You can think of the User ID as the top-level directory for the data. Collections effectively get prefixed with the User ID to organise them accordingly and enforce user plans. Despite its name, you can use the User ID to organise collections for different applications and projects as well. It’s flexible enough to be used with any unique identifiers.

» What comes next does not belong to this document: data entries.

Calculated properties

When the (110) surface of Co3Zn (P4/mmm) (5.3 Å film) is calculated with HSE06 (remark: doubtful: the cells may be in different spin or electronic states, so their differences needn't come from the stated change), the density of electronic states g(E) within roughly 0.2 eV on either side of the Fermi level is 0.252 states/eV per atom, the spin polarization ratio near the Fermi energy is -8.12 % and the largest on-site spin moment is 2.054 μ_B.
When SrCoNiP2 (I-4m2) is calculated with MACE-MPA-0 (machine-learned potential), the V/N is 17.0 A^3/atom.
We ran optB88-vdW on the LaRhIn2(0 0 1) surface (No. 63) (11.9 Å thick layer) and found that its density of electronic states g(E) within roughly 0.2 eV on either side of the Fermi level is 0.654 states/eV per atom.
We ran PBEsol on a (101) film of Ru2PtAl3 (around 11 Å thick, {310} surface in the parent cubic setting, substitutional Cu on the outermost Al sites) and found that its density of electronic states g(E) within roughly 0.2 eV on either side of the Fermi level is 0.709 states/eV per atom.
When the Pd3In2As(1 0 0) surface (No. 36) (17.4 Å thick layer) is calculated with PBEsol (remark: doubtful: the cells may differ in a second way, such as a distortion that only some of them made, so their differences needn't come from the stated change), the density of electronic states g(E) within roughly 0.2 eV on either side of the Fermi level is 0.423 states/eV per atom.
When the GaAl2P2Sb(1 0 0) surface (No. 119) (6.0 Å thick layer) is calculated with WC (remark: doubtful: it includes the strain energy of another functional's geometry), the specific surface energy is 0.80 J m-2.
When In_Ir in Cu3Au-type TaIr3 (on 1 of 24 sublattice sites) is calculated with SevenNet-0 (machine-learned potential), the substitution energy E_sub is 1.55 eV.
When Nb6BiSb (No. 200) is calculated with r2SCAN, the V/N is 18.8 A^3/atom.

For example, if you have two applications running on the same SemaDB instance, you can set the User ID to the application name and then create user plans to enforce limits such as maximum points per collection, maximum number of collections etc.

User Plan #

The other required header for each request is the X-User-Plan header which is used to enforce limits on the user / application. A sample from the configuration section is shown below:

  userPlans:
    BASIC:
      name: Basic Plan
      maxCollections: 1
      maxCollectionPointCount: 1000000 # 1M
      # This is after the point is encoded and includes any vector fields.
      maxPointSize: 1024 # 1KiB
      shardBackupFrequency: 3600 # 1 hour
      shardBackupCount: 2

User Plans are mainly used for rate limiting and to enforce quotas. They act as safeguards in place before someone or your application accidentally or intentionally abuses the service, e.g. by creating too many collections.

Multiple Users vs Multiple Collections #

A common mistake is to pass application level User IDs as the User ID to SemaDB. This is not recommended because your application users are not using SemaDB, your application is. For example, if you have a chat application that stores user content like documents to vector search later, you should use the application name as the SemaDB User ID and then create collections for each user. There is no problem creating collections with user names and they act search boundaries so your application users won’t be accessing cross-collection data. Any collection management will be invisible to your users. This way you can enforce limits on the application level and not on the user level.

On the other hand, if you have multiple applications or direct users interacting with SemaDB, you should use the User ID as the application name and then create collections for each user. When setup like this, you can adjust user plans for each application and user.

Here is an illustration of the two scenarios:

---
title: Single Tenant Multiple App User
---
graph LR
    subgraph AppUsers[App Users]
    UserA
    UserB
    end
    subgraph SemaDB[SemaDB User ID]
    MyApp
    end
    MyApp -- creates --> ColA[User A Collection]
    MyApp --> ColB[User B Collection]
    UserA --> ColA
    UserB -- interacts with --> ColB

alternatively:

---
title: Multiple SemaDB Users
---
graph LR
    subgraph SemaDB[SemaDB User IDs]
    AppA
    AppB
    UserA
    end
    AppA -- has and manages --> ColA[AppA Collections]
    AppB -- has and manages --> ColB[AppB Collections]
    UserA -- has and manages --> Coll[UserA Collections]

If you are unsure about which way to go, we recommend starting with the application name as the User ID and then creating collections as usual.